All right, let’s get this out of the way: It’s better than the status quo.
But most credit card interest rates are about 20 percent or so, so this is about a five percent decrease.
Twenty percent is already insane. Given that banks have access to money, right now, at a little over 2.5 percent or so and have had it at less than one percent for most of the last ten years, it’s crazy low and would still leave them with a profit of 12.5 percent or so (minus administrative expenses).
That’s way more profit than anyone should earn for just lending money. Heck, it’s way more profit than almost anyone should earn for anything. Healthy economies have profit rates at no more than 5 percent or so, with profits for lending money less than those for actually doing things, a lot less.

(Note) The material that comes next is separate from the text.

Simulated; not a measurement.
{"formula": "Y4Pd12Cu", "space_group": "Im-3m", "property": "electric field gradients and quadrupole couplings", "method": {"name": "r²SCAN", "program": "our DFT code", "known_error": "In our tests on 74 crystals, 83 quadrupole couplings of various elements lay typically 10% from the measured ones, and within 25% four times in five, though small ones can be far off."}, "notes": ["The gradients are for atoms at rest. Vzz is the tensor's principal value of largest size. A coupling is the size of eQVzz/h, for the isotope's tabulated quadrupole moment Q (Stone, IAEA, INDC(NDS)-0833, 2021). A site's number counts its element's sites in the structure's order."], "caution": "Some of these results are doubtful; see the notes after them.", "values": {"sites": {"Y": {"Vzz_1e21_V_per_m2": 0.55, "asymmetry": 0.0}, "Pd1": {"Vzz_1e21_V_per_m2": -9.8, "asymmetry": 0.0, "Vzz_axis": "along ⟨100⟩", "isotope": "105Pd", "quadrupole_coupling_size_MHz": 156, "highest_NQR_line_MHz": 46.9}, "Pd2": {"Vzz_1e21_V_per_m2": -8.03, "asymmetry": 0.0, "Vzz_axis": "along ⟨100⟩ (towards a neighbouring Cu)", "isotope": "105Pd", "quadrupole_coupling_size_MHz": 128, "highest_NQR_line_MHz": 38.5}, "Cu": {"Vzz_1e21_V_per_m2": 0.0}}}, "structure": {"cell": {"a": 8.375}, "sites": [["Y", "8c", 0.25, 0.25, 0.25], ["Pd", "12d", 0.25, 0, 0.5], ["Pd", "12e", 0.2877, 0, 0], ["Cu", "2a", 0, 0, 0]], "relaxed_in": "r²SCAN", "starting_structure": "a calculated one from the Alexandria database"}, "ground_state": {"method": "r²SCAN", "program": "our DFT code", "energy_above_hull_meV_per_atom": 29, "magnetic_order": "none"}, "notes_on_the_results": {"notes": ["By Löwdin's projections, Pd1's d orbitals hold 9.38 electrons, and dxy + dx²−y² − (dxz + dyz)/2 − dz² is +0.01, with z along the axis of Vzz; Pd2's d orbitals hold 9.41 electrons, and dxy + dx²−y² − (dxz + dyz)/2 − dz² is 0.00, with z along the axis of Vzz. These counts move charge from anions to cations, so they compare only between sites with like neighbours, and to about 0.03 electron. A positive imbalance makes Vzz more positive, but uneven p orbitals, which aren't counted, often outweigh it.", "The gradient at Pd1 and Pd2 is what is left of large parts that cancel. In our repeats of gradients over 0.3 × 10²¹ V/m² that passed our other checks, our DFT code's and VASP's sizes differed by over a quarter at 3 of 36 sites of Pd and 12 of 55 of Pt.", "At Y, a coarser mesh of k-points may change the gradient by up to a quarter, or by 0.04 × 10²¹ V/m² where it is small."]}, "run_times": {"this_property": ["Our DFT code, r²SCAN single point with electric field gradients (17 atoms, 9×9×9 k-mesh): 14 s on 16 vCPUs (Intel Xeon).", "Our DFT code, r²SCAN single point with electric field gradients (17 atoms, 7×7×7 k-mesh): 32 s on 4 vCPUs (Intel Xeon).", "Our DFT code, r²SCAN single point (17 atoms, 7×7×7 k-mesh): 41 s on 4 vCPUs (Intel Xeon).", "Together these used 8.6 vCPU-minutes."]}}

So the interest rate cap for credit cards should be linked to the cost of the bank’s borrowing. Feeling generous to banks? Put it at four percent more than the Fed Funds rate. Remember that credit cards also charge merchant fees, which is how they make money off people who always pay their bills in free.
And any legislative act must count fees as part of the interest. Fees + interest charges are the actual interest rate of a card.

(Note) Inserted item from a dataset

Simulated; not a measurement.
{"formula": "MgCoTeO6", "space_group": "P312", "property": "Bader charges", "method": {"name": "r²SCAN+U (U = 2.3 eV on Co), with Bader's analysis of the density", "program": "our DFT code", "known_error": "In our tests on over 100 crystals, our DFT code's and VASP's mean charges of an element differed by 0.01 e in the median, and by about 0.3 e at most, in perchlorates, where our DFT code's match a calculation with all the electrons."}, "notes": ["A Bader charge is not an oxidation state: in a salt it's usually smaller, and in an alloy it also counts how the atoms share the space.", "Our own script averages the atoms' charges, and gives any maximum of the density on a bond between two like atoms of a non-metal or metalloid to those atoms.", "The values leave out spin–orbit coupling.", "The remaining notes are on the crystal's structure and ground state.", "In our tests on oxides, the gap in r²SCAN with a U missed measured ones by 0.5 eV on average, and was about as often too wide as too narrow.", "r²SCAN+U can choose the wrong magnetic order, or give one to a crystal that really has none."], "values": {"mean_charges_e": {"Mg": 1.79, "Co": 1.71, "Te": 3.44, "O": -1.16}, "mean_basin_volumes_Å3": {"Mg": 5.0, "Co": 6.6, "Te": 8.4, "O": 12.5}}, "structure": {"cell": {"a": 4.928, "c": 4.519}, "sites": [["Mg", "1a", 0, 0, 0], ["Co", "1d", "1/3", "2/3", 0.5], ["Te", "1f", "2/3", "1/3", 0.5], ["O", "6l", 0.0077, 0.3581, 0.7282]], "relaxed_in": "r²SCAN+U (U = 2.3 eV on Co)", "starting_structure": "a guess, made by putting other elements into a structure that a learned potential had relaxed, and scaling its cell"}, "ground_state": {"method": "r²SCAN+U", "program": "our DFT code", "energy_above_hull_meV_per_atom": 48, "magnetic_order": "antiferromagnetic"}, "run_times": {"this_property": ["Our DFT code, r²SCAN+U single point with Bader charges (18 atoms, 256 k-points, spin-polarised): 45 s on 16 vCPUs (AMD EPYC)."]}}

Lending money is the best business in the world to be in. Banks and other lenders, as the MMT people like to point out, don’t actually borrow money then lend it out, they create it out of thin air.
Any fool who can’t make a profit with the ability to create money out of thin air and lend it at four percent more than Fed Funds, shouldn’t be in the business–especially when they’re getting a fee for every purchase on the card.
When it’s easier to make money by lending than by doing, as well (which it is now, and has been for about 40 years) you don’t get as much actual new work, companies and innovation, because it’s safer and easier to just lend.
So being generous to banks and shadow banks is a recipe for economic stagnation. It also tends to push money towards the rich, because they are, after all, the people who can lend money (and borrow it cheap).
So, good first step on the part of AOC and Sanders, and it may be all they think it is possible to pass (much like the $15 minimum wage is inadequate and should have automatic yearly increases, but is still a good start), but it’s not enough. Not even close to enough.